I'm not sure if I understood it correctly, could you maybe help? I really appriciate that.

Originally posted by @ningyuxin1999 in #1186 (comment)

Hi @ningyuxin1999

the PR under which you commented is merged into the main branch, but has not been released yet. Therefore, you still get the warning and the error. We will make the new release soon, probably in August. In the meantime however, there is a fix you can apply by just setting up the embedding net accordingly.

Essentially, you have to pass the device only once, i.e., when you create the inference class. Importantly, your custom embedding net should not be on the CUDA device yet, it will be moved internally.

net = YourCustomEmbeddingNet(...)  # lives on the CPU, output layers returns 10 units
neural_posterior = posterior_nn(model="maf", embedding_net=net, hidden_features=10, num_transforms=2)
inference = SNPE(prior=prior, device="cuda", density_estimator=neural_posterior)

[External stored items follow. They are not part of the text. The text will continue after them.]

Ni(111) on B-ended HfB2(0001) (aluminium diboride structure) by r2SCAN+rVV10 (remark: this method failed its lab check) → work of separation 5.09 J/m², work of adhesion (at most twice the metal's surface energy) 4.94 J/m², contact angle 0 degrees
monoclinic Pt₅Se₄ (001) on a hexagonal WC (101̄1) substrate by r2SCAN+rVV10 → work of separation 2.64 J/m², shortest distance across 2.45 Å, contact potential 0.97 eV
MgY deposited on CdSe (0001) by r2SCAN → interface energy -2.24 J/m²
tetragonal HfSiO₄ (101) on a cubic Li₃Sb (110) substrate by r2SCAN+rVV10 → work of separation 1.42 J/m², shortest distance across 1.83 Å, interface dipole -2.08 eV
orthorhombic GeS (100)/cubic BaF₂ (111) heterointerface by r2SCAN+rVV10 with HSE06 band edges → valence offset (film less substrate) 4.15 eV, conduction offset (film less substrate) -3.00 eV
trigonal CaMg₂Sb₂ (0001)/cubic MgAl₂O₄ (100) heterointerface by r2SCAN+rVV10 with HSE06 band edges → valence offset (film less substrate) 4.84 eV, conduction offset (film less substrate) -1.26 eV
Si₀.₈Sc₀.₂O₁.₆₃N₀.₁₈ gate dielectric on 1L-WS₂ by r2SCAN (remark: a learned potential made the glass; this method failed its lab check) → insulator density 2.498 g/cm³, insulator's optical permittivity 2.560
cubic BaSe (100)/monoclinic GdTaO₄ (001) heterointerface by r2SCAN+rVV10 with HSE06 band edges (remark: 4f levels left out) → valence offset (film less substrate) 2.79 eV, conduction offset (film less substrate) -0.14 eV
orthorhombic ZrO₂ (210) with a hexagonal WN (0001) overlayer by r2SCAN+rVV10 with HSE06 band edges (remark: this method failed a lab check: a barrier's change between two metals on one substrate) → electron barrier 1.71 eV, hole barrier 3.79 eV
PbFI on WS2 by r2SCAN+rVV10 with HSE06 band edges (remark: this method failed a lab check: barrier for holes) → hole barrier from the lower sheet into the upper 1.110 eV
Zr deposited on CdSe (0001) by r2SCAN → interface energy -0.93 J/m²
hexagonal Ti₃Se₄ (101̄0) on an orthorhombic Pd₂B (110) substrate by r2SCAN+rVV10 → work of separation 1.74 J/m², shortest distance across 2.56 Å, contact potential -0.76 eV
Be₂P₂O₇ gate dielectric on 4H-SiC by dielectric-dependent PBE0 (remark: a learned potential made the glass) → calculated insulator gap 9.626 eV
orthorhombic Sr₂Si (100)/tetragonal ThSiO₄ (110) heterointerface by r2SCAN+rVV10 with HSE06 band edges → valence offset (film less substrate) 5.19 eV, conduction offset (film less substrate) -0.82 eV
hexagonal AlN (112̄0) on a cubic Ni (110) substrate by r2SCAN+rVV10 (remark: this method missed its lab check) → electronic permittivity of the film along the normal 4.20
monolayer BiOCl on Pb(111) by r2SCAN+rVV10 → unrelaxed work of separation 0.294 J/m², spacing 3.344 Å, work function of the contact 3.804 eV, change of vacuum level on adding the sheet 0.525 eV
P4/nmm PaAs2(001) on P-4m2 Ga2AsP(001) [zincblende (100)] by r2SCAN+rVV10 (remark: this method failed a lab check: work of separation) → work of separation 1.43 J/m²
GeO₁.₇₁N₀.₁₉ gate dielectric on Si by r2SCAN (remark: a learned potential made the glass; this method failed its lab check) → insulator density 3.730 g/cm³, insulator's optical permittivity 2.779
Ta₂AlC deposited on Ge (111) by r2SCAN with HSE06 band edges (remark: this method failed its lab check) → electron barrier 0.43 eV, hole barrier 0.22 eV
Li in Al at 800 K by r2SCAN → free energy of segregation to grain boundaries -0.223 eV, segregation energy at the deepest site -0.215 eV, volume added per dissolved atom 0.277 Å³
crystalline TaTi in contact with HfO₂, with 2 O/nm² at the interface by r2SCAN with HSE06 band edges (remark: a learned potential made the glass; doubtful) → hole barrier 4.35 eV
TiO₂ (100) (P4₂/mnm) on a cubic AlSb (110) substrate by r2SCAN+rVV10 → work of separation 1.08 J/m², shortest distance across 1.79 Å, interface dipole 0.11 eV
Al₀.₆₂₅Ga₀.₃₇₅As₀.₂₅Sb₀.₇₅/In₀.₃₁₂₅Ga₀.₆₈₇₅As₀.₅Sb₀.₅ interface, strained to GaSb (001) by HSE06 + spin-orbit coupling → electron barrier from the first layer into the second -0.856 eV, hole barrier from the first layer into the second -0.152 eV, calculated first layer's gap 1.263 eV, calculated second layer's gap 0.254 eV
PtGa2 on β-Ga2O3(100) by r2SCAN → interface energy 1.07 J/m²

Then, SNPE will take care of concatenating your embedding net and the MAF density estimator and then moving it to the desired device for training.

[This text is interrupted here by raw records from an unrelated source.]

Calculated properties

orthorhombic V₃SeS (Cmcm); LDA (remark: doubtful); density of states within about 0.2 eV of the Fermi level: 0.660 states/eV per atom
triclinic FeS₆F₂ (P1̄), ferromagnetic (100) planes stacked antiferromagnetically; r²SCAN+rVV10; density: 2.887 g/cm³; mean distance to the nearest neighbour: 1.999 Å
monoclinic ZrCu (Cm), under uniaxial strain of -3% in the [001] direction; PBEsol; calculated band gap: 0.00 eV
LaScAl2O6 (P-3m1), +1.5% uniaxial strain along [11-20], other dimensions held; PBE0; onset of strong absorption (10 per μm): 6.312 eV; reflectance at 589 nm: 9.179 %; refractive index at 589 nm: 1.869; extinction coefficient at 589 nm: 0.000; refractive index at 193 nm: 2.333; extinction coefficient at 193 nm: 0.199
orthorhombic WVB₄ (Pmmm); PBEsol; elastic Debye temperature: 750.1 K
orthorhombic Sc₃Ga₂InN₆ (Amm2), +2% (001) biaxial strain; PBEsol (remark: doubtful: the gap is so narrow that the bands may be inverted); electron effective mass: 0.08 m_e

The same applies to the data: sbi takes care of the device handling of the data. In most cases, it is even better to keep the data on the CPU and move only the batches to GPU during training.

The remaining code you posted will probably not work, I think there is a misunderstanding. You do not need to code an explicit training loop. All you need to do is appending the data to SNPE and calling train(). Like this:

inference.append_simulations(your_sampled_theta, your_simulated_data)
inference.train()

posterior = inference.build_posterior()

(If you really have to use your custom dataloader (e.g., because your data does not fit into the RAM at once), then things become a bit tricky, but there has been a similar issue, see #1193)